Can you help me out? I’m trying to think of a word or phrase that means, when someone has done a job so well that the skill involved isn’t obvious or apparent; when you’ve done your job too well. If you think of one, i’ll tell you when to insert it..
So I was walking down Regent St today when I saw a bunch of people, tourists I presumed, taking photos and crowding around a bus stop. Who could they be snapping? Surely no A-Lister would be standing around waiting for a bus, unless they had banged their head and damaged the part of the brain that controls media-training memory. Or maybe it’s the latest evictee from Big Brother enjoying their brief ability to turn heads. As I got nearer it seemed like the tourists were taking photos of each other at the bus stop.

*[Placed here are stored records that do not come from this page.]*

Relaxed surfaces of AgGaZnTe3 (C2221)

Miller indices refer to the conventional cell with roughly a = 18.4 Å, b = 6.3 Å, c = 6.3 Å. A slab's termination, or an adsorbate's site, needn't be the most stable one. Unless it was free, the lattice is the bulk crystal's, which may come from another functional.

A (310) slab (6 Ag, 6 Ga, 18 Te and 6 Zn atoms), relaxed in r2SCAN:
36
Lattice="6.2194 0 0 0 13.1692 0 0 0 25.4705" pbc="T T F"
Te 1.649 0.824 6.676
Te 1.421 9.265 7.154
Te 1.561 5.014 7.28
Ga 2.728 2.766 7.837
Ag 2.596 11.688 7.761
Zn 2.76 7.235 8.021
Ag 0.416 0.537 9.127
Zn 0 4.892 9.425
Ga 0.101 9.399 9.384
Te 4.781 11.554 9.447
Te 4.697 2.711 9.521
Te 4.859 7.157 9.514
Te 1.721 0.508 11.61
Te 1.523 4.774 11.634
Ag 3.085 7.05 11.642
Te 1.605 9.388 11.576
Ga 3.225 11.492 11.598
Zn 3.214 2.705 11.758
Zn 0.105 0.41 13.713
Ag 6.195 9.235 13.829
Te 4.632 11.511 13.836
Te 4.831 2.608 13.861
Ga 0.115 4.793 13.872
Te 4.715 6.897 13.894
Te 1.587 0.405 15.95
Te 1.671 4.731 16.023
Te 1.749 9.128 15.956
Zn 3.109 11.393 16.045
Ga 3.211 6.886 16.087
Ag 3.526 2.579 16.343
Zn 5.87 9.05 17.449
Ga 5.838 0.35 17.633
Ag 5.705 4.597 17.709
Te 4.671 11.271 18.19
Te 4.531 7.02 18.317
Te 4.758 2.292 18.794

A (310) slab (6 Ag, 6 Ga, 18 Te and 6 Zn atoms), relaxed in r2SCAN:
36
Lattice="6.2194 0 0 0 13.1692 0 0 0 25.5005" pbc="T T F"
Te 4.961 7.125 6.884
Te 4.425 2.878 7.044
Te 4.558 11.372 7.25
Ag 5.764 0.641 7.804
Zn 5.821 4.853 7.857
Ga 5.9 9.258 7.916
Ag 3.352 6.973 9.131
Zn 3.299 2.68 9.367
Te 1.68 0.53 9.523
Te 1.599 4.811 9.522
Te 1.721 9.256 9.483
Ga 3.129 11.524 9.467
Zn 0.07 0.412 11.644
Te 4.825 2.624 11.589
Te 4.719 6.91 11.618
Te 4.645 11.466 11.641
Ga 0.109 4.808 11.709
Ag 0.043 9.209 11.709
Ag 3.152 2.527 13.792
Ga 3.219 6.928 13.792
Te 1.536 0.27 13.86
Te 1.609 4.826 13.882
Te 1.715 9.112 13.912
Zn 3.18 11.324 13.857
Ga 0.02 0.212 16.033
Te 4.831 2.48 16.017
Te 4.709 6.925 15.978
Te 4.79 11.206 15.978
Zn 0.19 9.056 16.133
Ag 0.242 4.763 16.37
Ga 2.79 2.478 17.584
Zn 2.711 6.883 17.644
Ag 2.654 11.096 17.697
Te 1.448 0.364 18.25
Te 1.315 8.858 18.457
Te 1.851 4.611 18.617

A (011) slab (10 Ag, 10 Ga, 30 Te and 10 Zn atoms), relaxed in r2SCAN:
60
Lattice="8.8667 0 0 0 18.2831 0 0 0 23.467" pbc="T T F"
Te 8.706 3.243 6.729
Te 4.485 9.234 6.669
Te 4.156 15.09 7.168
Te 8.686 8.99 7.329
Te 8.848 15.207 7.295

Curiouser and curiouser, I stopped to nosey. Then I realised what was occurring. It was a bus stop made of Lego. Full-sized and grey, and not really looking like Lego, rather just like a real, ordinary bus stop. So, were it not for the sign saying –Lego Bus Stop – you would just walk past it, (or wait for a bus at it) because (get ready), this was obviously was a clear case of someone doing their job a bit too well, or to put it another way – Ok, insert your word now!

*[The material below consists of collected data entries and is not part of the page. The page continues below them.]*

Relaxed structures: RbPb2Br5

One point defect at a time was put into RbPb2Br5: Rb vacancy; Pb vacancy; F interstitial. The perfect cell has 32 atoms. Its lattice was held, and the atoms relaxed.

RbPb2Br5 (I4/mcm), relaxed in r2SCAN:
{"group": "I4/mcm", "cell": {"a": 8.478, "c": 14.845}, "sites": [["Br", "4c", 0, 0, 0], ["Br", "16l", 0.1557, 0.3443, 0.1336], ["Pb", "8h", 0.1665, 0.3335, 0.5], ["Rb", "4a", 0, 0, 0.25]]}

RbPb2Br5 (I4/mcm), relaxed in PBEsol:
{"group": "I4/mcm", "cell": {"a": 8.338, "c": 14.602}, "sites": [["Br", "4c", 0, 0, 0], ["Br", "16l", 0.1535, 0.3465, 0.1339], ["Pb", "8h", 0.1621, 0.3379, 0.5], ["Rb", "4a", 0, 0, 0.25]]}

RbPb2Br5 (I4/mcm), relaxed in r2SCAN+rVV10:
{"group": "I4/mcm", "cell": {"a": 8.397, "c": 14.397}, "sites": [["Br", "4c", 0, 0, 0], ["Br", "16l", 0.1546, 0.3454, 0.1371], ["Pb", "8h", 0.1636, 0.3364, 0.5], ["Rb", "4a", 0, 0, 0.25]]}

A neutral Rb vacancy in RbPb2Br5 (I4/mcm), 32-atom cell, relaxed in r2SCAN:
{"group": "C222", "cell": {"a": 11.99, "b": 14.845, "c": 11.99}, "sites": [["Br", "4g", 0, 0.2559, 0], ["Br", "4h", 0, 0.2481, 0.5], ["Br", "8l", 0.0932, 0.1166, 0.2488], ["Br", "8l", 0.1037, 0.3808, 0.2559], ["Br", "8l", 0.2428, 0.1186, 0.8989], ["Br", "8l", 0.25, 0.1165, 0.5942], ["Pb", "4k", 0.25, 0.25, 0.0763], ["Pb", "4k", 0.25, 0.25, 0.4141], ["Pb", "8l", 0.0812, 0.2531, 0.7519], ["Rb", "2a", 0, 0, 0], ["Rb", "2c", 0, 0.5, 0.5], ["Rb", "2d", 0, 0, 0.5]]}

A neutral Rb vacancy in RbPb2Br5 (I4/mcm), 32-atom cell, relaxed in PBEsol:
{"group": "C222", "cell": {"a": 11.792, "b": 14.602, "c": 11.792}, "sites": [["Br", "4g", 0, 0.2537, 0], ["Br", "4h", 0, 0.2486, 0.5], ["Br", "8l", 0.096, 0.1164, 0.2492], ["Br", "8l", 0.1048, 0.381, 0.2542], ["Br", "8l", 0.2444, 0.1183, 0.8973], ["Br", "8l", 0.2497, 0.1164, 0.5972], ["Pb", "4k", 0.25, 0.25, 0.0816], ["Pb", "4k", 0.25, 0.25, 0.4107], ["Pb", "8l", 0.0857, 0.2526, 0.7521], ["Rb", "2a", 0, 0, 0], ["Rb", "2c", 0, 0.5, 0.5], ["Rb", "2d", 0, 0, 0.5]]}

A neutral Rb vacancy in RbPb2Br5 (I4/mcm), 32-atom cell, relaxed in r2SCAN+rVV10:
{"group": "C222", "cell": {"a": 11.875, "b": 14.397, "c": 11.875}, "sites": [["Br", "4g", 0, 0.2544, 0], ["Br", "4h", 0, 0.2495, 0.5], ["Br", "8l", 0.0946, 0.114, 0.2495], ["Br", "8l", 0.1023, 0.3863, 0.2535], ["Br", "8l", 0.2452, 0.1143, 0.8994], ["Br", "8l", 0.2495, 0.1131, 0.5956], ["Pb", "4k", 0.25, 0.25, 0.0799], ["Pb", "4k", 0.25, 0.25, 0.4118], ["Pb", "8l", 0.0841, 0.2548, 0.7525], ["Rb", "2a", 0, 0, 0], ["Rb", "2c", 0, 0.5, 0.5], ["Rb", "2d", 0, 0, 0.5]]}

A neutral Pb vacancy in RbPb2Br5 (I4/mcm), 32-atom cell, relaxed in r2SCAN:
31
Lattice="-4.239 4.239 7.4227 4.239 -4.239 7.4227 8.478 8.478 0" pbc="T T T"
Br 4.186 4.178 0.121
Br 7.209 5.529 1.865
Br 1.238 2.767 2.081
Rb 8.63 8.23 3.712
Rb 4.241 4.034 3.773
Br -1.275 2.983 4.999
Br 5.336 7.031 5.241
Br 2.854 1.201 5.447
Br 1.229 5.487 5.359
Br 7.195 2.974 5.516
Br 9.825 5.605 5.586
Pb 9.802 2.7 7.073
Pb 6.921 5.582 7.073
Pb 3.131 -1.089 7.29
Pb 2.672 6.93 7.388
Br 8.386 8.446 7.364
Pb 1.461 2.747 7.51
Br 4.16 4.205 7.543
Pb -1.511 5.719 7.51
Pb 5.448 9.706 7.553
Br -1.413 2.845 9.313
Br 5.511 7.228 9.288
Br 1.181 5.439 9.433
Br 2.748 1.257 9.504
Br 8.494 4.273 9.469
Br 10.073 5.853 10.796
Rb 8.211 8.649 11.134
Rb 4.015 4.26 11.196
Br 7.012 5.355 12.664
Br 1.183 2.872 12.87
Br 8.427 8.405 14.786

A neutral Pb vacancy in RbPb2Br5 (I4/mcm), 32-atom cell, relaxed in PBEsol:
31
Lattice="-4.169 4.169 7.301 4.169 -4.169 7.301 8.338 8.338 0" pbc="T T T"
Br 4.106 4.111 0.131
Br 7.084 5.419 1.835
Br 1.193 2.72 2.05
Rb 8.508 8.079 3.638
Rb 4.153 3.959 3.72
Br -1.174 3.013 4.949
Br 5.217 6.93 5.153
Br 2.806 1.179 5.336
Br 1.187 5.375 5.291
Br 7.052 2.901 5.416
Br 9.637 5.486 5.497
Pb 9.631 2.67 6.963
Pb 6.82 5.48 6.963
Pb 3.089 -1.062 7.216
Br 8.235 8.299 7.222
Pb 2.662 6.849 7.298
Pb 1.403 2.73 7.367
Br 4.093 4.125 7.432
Pb -1.457 5.59 7.367
Pb 5.353 9.541 7.352
Br -1.374 2.814 9.129
Br 5.401 7.102 9.136
Br 8.391 4.24 9.333
Br 1.144 5.332 9.293
Br 2.702 1.211 9.351
Br 9.946 5.795 10.67
Rb 8.061 8.526 10.939
Rb 3.941 4.171 11.021
Br 6.912 5.235 12.454
Br 1.161 2.825 12.637
Br 8.281 8.254 14.523

A neutral Pb vacancy in RbPb2Br5 (I4/mcm), 32-atom cell, relaxed in r2SCAN+rVV10:
31
Lattice="-4.1984 4.1984 7.1987 4.1984 -4.1984 7.1987 8.3968 8.3968 0" pbc="T T T"
Br 4.142 4.156 0.106
Br 7.124 5.474 1.892
Br 1.245 2.779 2.045
Rb 4.193 4.048 3.647
Rb 8.537 8.183 3.61
Br -1.301 2.916 4.761
Br 1.216 5.433 5.146
Br 5.289 7.005 5.08
Br 2.847 1.209 5.229
Br 7.101 2.921 5.305
Br 9.719 5.539 5.379
Pb 9.695 2.704 6.856
Pb 6.884 5.515 6.856
Pb 3.126 -1.054 7.106
Pb 2.673 6.89 7.195
Br 8.323 8.365 7.173
Pb 1.431 2.752 7.265
Br 4.138 4.16 7.305
Pb -1.465 5.648 7.265
Pb 5.388 9.605 7.335
Br -1.377 2.839 9.082
Br 5.456 7.142 9.09
Br 2.76 1.263 9.244
Br 8.239 4.059 9.234
Br 1.174 5.391 9.209
Br 9.904 5.724 10.355
Rb 4.03 4.211 10.846
Rb 8.165 8.556 10.809
Br 6.987 5.307 12.279
Br 1.191 2.866 12.427
Br 8.347 8.341 14.372

A neutral F interstitial in RbPb2Br5 (I4/mcm), 32-atom cell, relaxed in r2SCAN:
33
Lattice="-4.239 4.239 7.4227 4.239 -4.239 7.4227 8.478 8.478 0" pbc="T T T"
Br 1.386 2.853 1.963
Br 6.851 5.866 2.284
Rb 0.117 -0.03 3.733
Rb 4.269 4.122 3.733
Br -1.209 2.92 5.292
Br 1.319 5.448 5.292
Br 7.164 2.865 5.404
Br 9.852 5.553 5.404
Br 2.95 1.289 5.483
Br 5.517 7.2 5.512
Pb 2.893 6.958 7.183
Pb 5.759 9.824 7.183
Pb 2.953 -1.489 7.291
Pb 5.728 1.286 7.291
Br -4.173 4.218 7.357
Pb -1.374 5.613 7.395
Br 0.021 8.412 7.357
Br 4.278 4.252 7.5
Br 8.465 8.439 7.5
Pb 1.475 2.764 7.578
Pb 9.817 2.9 7.561
Pb 7.087 5.63 8.052
Br 4.971 7.746 9.214
Br -1.288 2.912 9.321
Br 1.327 5.527 9.321
Br 7.218 2.771 9.376
Br 9.946 5.499 9.376
Br 2.962 1.277 9.469
F 6.822 5.895 10.189
Rb 4.47 4.401 11.101
Rb 8.316 8.247 11.101
Br 1.337 2.902 12.805
Br 7.242 5.475 13.148

A neutral F interstitial in RbPb2Br5 (I4/mcm), 32-atom cell, relaxed in PBEsol:
33
Lattice="-4.169 4.169 7.301 4.169 -4.169 7.301 8.338 8.338 0" pbc="T T T"
Br 1.342 2.827 1.928
Br 6.794 5.713 2.221
Rb 0.113 -0.045 3.676
Rb 4.214 4.056 3.676
Br -1.153 2.89 5.211
Br 1.279 5.322 5.211
Br 2.912 1.257 5.377
Br 7.079 2.853 5.359
Br 9.654 5.428 5.359
Br 5.449 7.058 5.432
Pb 2.82 6.878 7.081
Pb 5.629 9.687 7.081
Pb 2.912 -1.411 7.227
Pb 5.58 1.257 7.227
Br -4.102 4.137 7.233
Br 0.032 8.271 7.233
Pb -1.324 5.493 7.255
Pb 1.41 2.759 7.419
Pb 9.64 2.867 7.393
Br 4.212 4.17 7.38
Br 8.337 8.295 7.38
Pb 6.987 5.52 7.81
Br 4.884 7.623 9.103
Br -1.247 2.877 9.191
Br 1.292 5.416 9.191
Br 2.937 1.232 9.291
Br 7.124 2.724 9.253
Br 9.783 5.383 9.253
F 6.674 5.833 9.975
Rb 4.376 4.328 10.909
Rb 8.179 8.131 10.909
Br 1.3 2.869 12.594
Br 7.129 5.378 12.867

A neutral F interstitial in RbPb2Br5 (I4/mcm), 32-atom cell, relaxed in r2SCAN+rVV10 (doubtful: this method may have relaxed the cell to another structure than the given one):
33
Lattice="-4.1984 4.1984 7.1987 4.1984 -4.1984 7.1987 8.3968 8.3968 0" pbc="T T T"
Br 1.365 2.833 1.958
Br 6.892 5.703 2.217
Rb 0.127 -0.01 3.652
Rb 4.209 4.071 3.652
Br -1.207 2.894 5.112
Br 1.304 5.406 5.112
Br 2.941 1.257 5.296
Br 7.13 2.819 5.253
Br 9.776 5.465 5.253
Br 5.51 7.086 5.369
Pb 2.809 6.92 7.029
Pb 5.676 9.786 7.029
Pb -1.319 5.518 7.134
Pb 2.932 -1.428 7.2
Pb 5.627 1.266 7.2
Pb 9.755 2.84 7.171
Br -4.139 4.16 7.17
Br 0.039 8.337 7.17
Pb 1.417 2.781 7.332
Br 4.263 4.202 7.269
Br 8.393 8.332 7.269
Pb 7.143 5.452 7.426
Br -1.246 2.875 9.145
Br 1.323 5.444 9.145
Br 2.941 1.257 9.229
Br 7.206 2.757 9.183
Br 9.838 5.39 9.183
Br 4.754 7.842 9.315
F 6.573 6.022 9.461
Rb 4.405 4.334 10.715
Rb 8.261 8.19 10.715
Br 1.327 2.871 12.402
Br 7.153 5.442 12.525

I realised then that there were more people lining Regent street, holding aloft their phones, and not in the direction of the giant toy bus stop either. That’s when I glanced up and all became clear. I had only gone and stumbled upon – A Cavalcade of Buses – hadn’t I? Did you know it was Year of The Bus? No, me neither. But it is, and what was about to come trundling down Regent St was a procession of vintage London Buses, from the 1950’s to present day. My hand went instinctively into my pocket to take out my phone. I’ve never been a bus enthusiast myself but my late brother-in-law was. And for years, whenever I was travelling around, whether it be to Dubai or Dublin, Brazil or Bradford, Eric would remind me, not to forget to take some pics of the local buses for him. And it was that reflex that kicked in when these, rather splendid, it has to be said, vintage public transport vehicles began rolling by. There’s something safe and comforting about bus enthusiasts I thought, picturing my much loved late brother-in-law, whose traits were exactly those. Except those ones that keep bodies under the floorboards, I thought, recalling a bus fanatic neighbour I once had, who I was never sure about..

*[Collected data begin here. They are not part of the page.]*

Relaxed structures: Pnma SrH2(001) on I41/amd ZrSiO4(100)

3 cells of SrH2(001) on 2 of ZrSiO4(100), with [100] along [010]; the film is strained by +4.5% and +4.2% in the plane and −2.1% along its normal. The learned potential PET-MAD placed the film on the substrate, for up to three pairs of terminations. DFT then relaxed up to 6 Å on each side of the interface, with the rest of the substrate held and the rest of the film rigid, and the same atoms of each slab alone.

The interface (60 H, 96 O, 24 Si, 30 Sr and 24 Zr atoms), relaxed in r2SCAN+rVV10:
234
Lattice="0 6.6055 0 -11.9793 0 0 0 0 50.4" pbc="T T F"
O -7.23 3.301 7.18
O -1.24 3.301 7.18
O -6.248 6.604 7.179
O -0.259 6.604 7.179
O -8.592 1.187 8.224
O -2.603 1.187 8.224
O -10.872 2.111 8.223
O -4.883 2.111 8.223
Si -6.021 3.301 8.238
Si -0.032 3.301 8.238
O -10.873 4.492 8.222
O -4.884 4.492 8.222
O -8.594 5.413 8.222
O -2.605 5.413 8.222
Si -7.455 6.603 8.238
Si -1.465 6.603 8.238
Zr -8.914 3.301 8.4
Zr -2.924 3.301 8.4
Zr -10.554 6.603 8.399
Zr -4.564 6.603 8.399
O -6.999 3.302 9.586
O -1.009 3.302 9.586
O -6.476 6.604 9.586
O -0.487 6.604 9.586
O -9.387 3.302 10.436
O -3.398 3.302 10.436
O -10.081 6.604 10.437
O -4.091 6.604 10.437
Zr -6.009 0 11.649
Zr -0.019 0 11.649
Zr -7.467 3.303 11.649
Zr -1.478 3.303 11.649
O -7.924 1.22 11.656
O -1.935 1.22 11.656
O -11.543 2.082 11.657
O -5.554 2.082 11.657
Si -10.474 3.302 11.653
Si -4.484 3.302 11.653
O -11.543 4.522 11.658
O -5.553 4.522 11.658
O -7.923 5.385 11.658
O -1.933 5.385 11.658
Si -8.993 6.604 11.653
Si -3.003 6.604 11.653
O -10.058 0 12.871
O -4.068 0 12.871
O -9.409 3.303 12.871
O -3.419 3.303 12.871
O -6.414 0 13.738
O -0.424 0 13.738
O -7.063 3.303 13.738
O -1.073 3.303 13.738
Zr -10.482 0 14.956
Si -7.487 0 14.956
Zr -4.492 0 14.956
Si -1.497 0 14.956
O -8.56 1.218 14.956
O -2.571 1.218 14.956
O -10.906 2.085 14.956
O -4.917 2.085 14.956
Zr -8.985 3.303 14.956
Si -5.99 3.303 14.956
Zr -2.995 3.303 14.956
Si 0 3.303 14.956
O -10.906 4.521 14.956
O -4.917 4.521 14.956
O -8.56 5.387 14.956
O -2.571 5.387 14.956
O -6.414 0 16.174
O -0.424 0 16.174
O -7.063 3.303 16.174
O -1.073 3.303 16.174
O -10.058 0 17.041
O -4.068 0 17.041
O -9.409 3.303 17.041
O -3.419 3.303 17.041
Si -8.985 0 18.259
Zr -5.99 0 18.259
Si -2.995 0 18.259
Zr 0 0 18.259
O -7.911 1.218 18.259
O -1.922 1.218 18.259
O -11.555 2.085 18.259
O -5.565 2.085 18.259
Si -10.482 3.303 18.259
Zr -7.487 3.303 18.259
Si -4.492 3.303 18.259
Zr -1.497 3.303 18.259
O -11.555 4.521 18.259
O -5.565 4.521 18.259
O -7.911 5.387 18.259
O -1.922 5.387 18.259
O -10.058 0 19.477
O -4.068 0 19.477
O -9.409 3.303 19.477
O -3.419 3.303 19.477
O -6.414 0 20.343
O -0.424 0 20.343
O -7.063 3.303 20.343
O -1.073 3.303 20.343
O -8.565 1.219 21.547
O -2.574 1.214 21.542
O -10.902 2.089 21.541
O -4.914 2.087 21.544
Zr -10.479 0.008 21.573
Si -7.492 0.005 21.553
Zr -4.489 0.005 21.551
Si -1.495 0.002 21.562
Zr -8.989 3.302 21.557
Si -5.988 3.303 21.558
Zr -2.996 3.296 21.568
Si -0.001 3.301 21.561
O -10.916 4.529 21.574
O -4.921 4.526 21.572
O -8.558 5.387 21.573
O -2.561 5.382 21.578
O -6.419 0.043 22.767
O -0.424 0.041 22.782
O -7.053 3.272 22.781
O -1.066 3.258 22.781
O -4.051 0.041 23.632
O -9.436 3.278 23.626
O -10.03 0.064 23.675
O -3.46 3.242 23.656
O -11.56 4.502 24.848
O -5.562 4.534 24.823
O -7.904 5.414 24.792
O -1.904 5.391 24.803
Zr -5.949 6.604 24.825
Si -8.98 0.022 24.926
Si -10.457 3.309 24.896
Si -4.486 3.32 24.918
Zr -1.536 3.319 24.871
Zr -7.524 3.358 24.851
Zr -11.944 6.56 24.869
Si -2.998 6.586 24.871
O -7.88 1.235 25.023
O -1.954 1.231 24.966
O -11.516 2.063 25.018
O -5.576 2.105 25.081
O -9.343 3.331 26.069
O -3.421 3.435 26.124
O -4.051 6.545 26.098
O -10.012 6.526 26.161
H -6.476 6.339 26.697
H -0.556 0.014 26.766
H -1.086 3.165 26.772
H -7.004 3.752 26.799
Sr -2.95 1.58 27.738
Sr -10.945 1.701 27.681
Sr -6.786 1.698 27.947
H -11.068 3.995 27.852
Sr -4.837 5.053 28.081
Sr -9.048 4.798 28.223
H -4.836 2.808 28.555
H -4.907 0.6 28.712
H -8.914 2.283 28.725
H -0.955 1.977 28.827
Sr -0.883 4.443 28.996
H -2.665 6.073 29.006
H -7.42 6.383 29.177
H -10.88 6.453 29.373
H -6.904 2.624 30.401
H -2.721 2.856 30.353
H -11.126 2.885 30.457
Sr -8.933 1.087 30.89
Sr -4.91 1.168 30.943
H -4.913 5.204 30.909
Sr -0.886 1.08 30.975
H -8.933 5.097 30.989
H -0.926 5.231 31.207
H -10.904 0.446 32.131
H -6.911 0.446 32.131
H -2.918 0.446 32.131
Sr -10.904 4.556 32.386
Sr -6.911 4.556 32.386
Sr -2.918 4.556 32.386
H -8.907 2.634 32.892
H -4.914 2.634 32.892
H -0.921 2.634 32.892
H -8.908 5.935 33.914
H -4.915 5.935 33.914
H -0.921 5.935 33.914
Sr -10.904 1.253 34.42
Sr -6.911 1.253 34.42
Sr -2.918 1.253 34.42
H -10.904 3.748 34.674
H -6.911 3.748 34.674
H -2.918 3.748 34.674
H -8.908 1.862 35.699
H -4.915 1.862 35.699
H -0.921 1.862 35.699
Sr -8.908 4.358 35.954
Sr -4.915 4.358 35.954
Sr -0.921 4.358 35.954
H -10.903 6.28 36.46
H -6.91 6.28 36.46
H -2.917 6.28 36.46
H -10.902 2.978 37.482
H -6.909 2.978 37.482
H -2.916 2.978 37.482
Sr -8.908 1.054 37.988
Sr -4.914 1.054 37.988
Sr -0.921 1.054 37.988
H -8.908 5.165 38.242
H -4.914 5.165 38.242
H -0.921 5.165 38.242
H -10.904 0.453 39.253
H -6.911 0.453 39.253
H -2.918 0.453 39.253
Sr -10.903 4.549 39.474
Sr -6.91 4.549 39.474
Sr -2.917 4.549 39.474
H -8.909 2.684 39.98
H -4.916 2.684 39.98
H -0.923 2.684 39.98
H -8.909 5.927 40.914
H -4.916 5.927 40.914
H -0.923 5.927 40.914
Sr -10.901 1.194 41.619
Sr -6.908 1.194 41.619
Sr -2.914 1.194 41.619
H -10.903 3.637 41.711
H -6.91 3.637 41.711
H -2.916 3.637 41.711
Sr -8.903 4.421 42.836
Sr -4.91 4.421 42.836
Sr -0.917 4.421 42.836
H -8.905 1.98 42.875
H -4.912 1.98 42.875
H -0.919 1.98 42.875
H -10.9 5.798 43.265
H -6.907 5.798 43.265
H -2.913 5.798 43.265

The strained slab of Pnma SrH2(001) alone (60 H and 30 Sr atoms), relaxed in r2SCAN+rVV10:
90
Lattice="0 6.6055 0 -11.9793 0 0 0 0 30.24" pbc="T T F"
H -8.913 6.408 7.027
H -4.92 6.408 7.027
H -0.926 6.408 7.027
H -10.91 3.642 7.404
H -6.917 3.642 7.404
H -2.924 3.642 7.404
Sr -10.91 1.198 7.478
Sr -6.917 1.198 7.478
Sr -2.924 1.198 7.478
H -8.913 1.972 8.589
H -4.92 1.972 8.589
H -0.927 1.972 8.589
Sr -8.913 4.426 8.695
Sr -4.92 4.426 8.695
Sr -0.927 4.426 8.695
H -10.911 6.293 9.395
H -6.918 6.293 9.395
H -2.925 6.293 9.395
H -10.911 2.951 10.294
H -6.918 2.951 10.294
H -2.925 2.951 10.294
Sr -8.915 1.074 10.846
Sr -4.922 1.074 10.846
Sr -0.929 1.074 10.846
H -8.915 5.165 11.04
H -4.922 5.165 11.04
H -0.929 5.165 11.04
H -10.912 0.46 12.069
H -6.918 0.46 12.069
H -2.925 0.46 12.069
Sr -10.912 4.57 12.324
Sr -6.919 4.57 12.324
Sr -2.926 4.57 12.324
H -8.915 2.648 12.83
H -4.922 2.648 12.83
H -0.928 2.648 12.83
H -8.915 5.949 13.852
H -4.922 5.949 13.852
H -0.929 5.949 13.852
Sr -10.912 1.268 14.358
Sr -6.919 1.268 14.358
Sr -2.926 1.268 14.358
H -10.912 3.763 14.612
H -6.918 3.763 14.612
H -2.925 3.763 14.612
H -8.915 1.876 15.637
H -4.922 1.876 15.637
H -0.929 1.876 15.637
Sr -8.915 4.372 15.893
Sr -4.922 4.372 15.893
Sr -0.929 4.372 15.893
H -10.911 6.294 16.398
H -6.918 6.294 16.398
H -2.925 6.294 16.398
H -10.91 2.993 17.42
H -6.917 2.993 17.42
H -2.924 2.993 17.42
Sr -8.915 1.069 17.926
Sr -4.922 1.069 17.926
Sr -0.929 1.069 17.926
H -8.915 5.179 18.18
H -4.922 5.179 18.18
H -0.929 5.179 18.18
H -10.912 0.468 19.191
H -6.918 0.468 19.191
H -2.925 0.468 19.191
Sr -10.911 4.563 19.412
Sr -6.918 4.563 19.412
Sr -2.924 4.563 19.412
H -8.917 2.698 19.918
H -4.924 2.698 19.918
H -0.931 2.698 19.918
H -8.917 5.942 20.852
H -4.924 5.942 20.852
H -0.931 5.942 20.852
Sr -10.908 1.208 21.557
Sr -6.915 1.208 21.557
Sr -2.922 1.208 21.557
H -10.91 3.651 21.649
H -6.917 3.651 21.649
H -2.924 3.651 21.649
H -8.913 1.995 22.813
H -4.92 1.995 22.813
H -0.926 1.995 22.813
Sr -8.91 4.436 22.774
Sr -4.917 4.436 22.774
Sr -0.924 4.436 22.774
H -10.907 5.813 23.203
H -6.914 5.813 23.203
H -2.921 5.813 23.203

The next 20 minutes or so were a nice little diversion, as several real life, Dinky Toy-like vehicles evoked variously, the days of Ealing Comedies, scenes from Dixon of Dock Green and the ghostly echoes of the phwoarring of Stan and Jack, at a busty clippie, much to the Ire of their Inspector, Blakey from On The Buses. My bro-in-law would have loved this, I thought..
I was brought back to the here and now when a gentlemen by my side, a foreign tourist I guessed, said to me, ”What is happening here?’ It’s eh..a cavalcade of buses, I replied, pointing up at the banner strung across Regent St. He cocked his head and looked quizzical. It’s the Year of The Bus, I tried. Nothing. He said something I didn’t understand and looked even more puzzled. I thought for a second, hang on, I wonder if i’m being secretly filmed for some ghastly new xenophobic hidden camera show. U’ve Been Kipped, or something. I tried again. It’s a celebration of buses from different..times. The man nodded and said. ”Is it a strike?”. I struggled to find the right words, much as I did at the beginning of this blog. No, it’s..um..a..cavalcade. The man blinked uncomprehendingly, and I took another photo..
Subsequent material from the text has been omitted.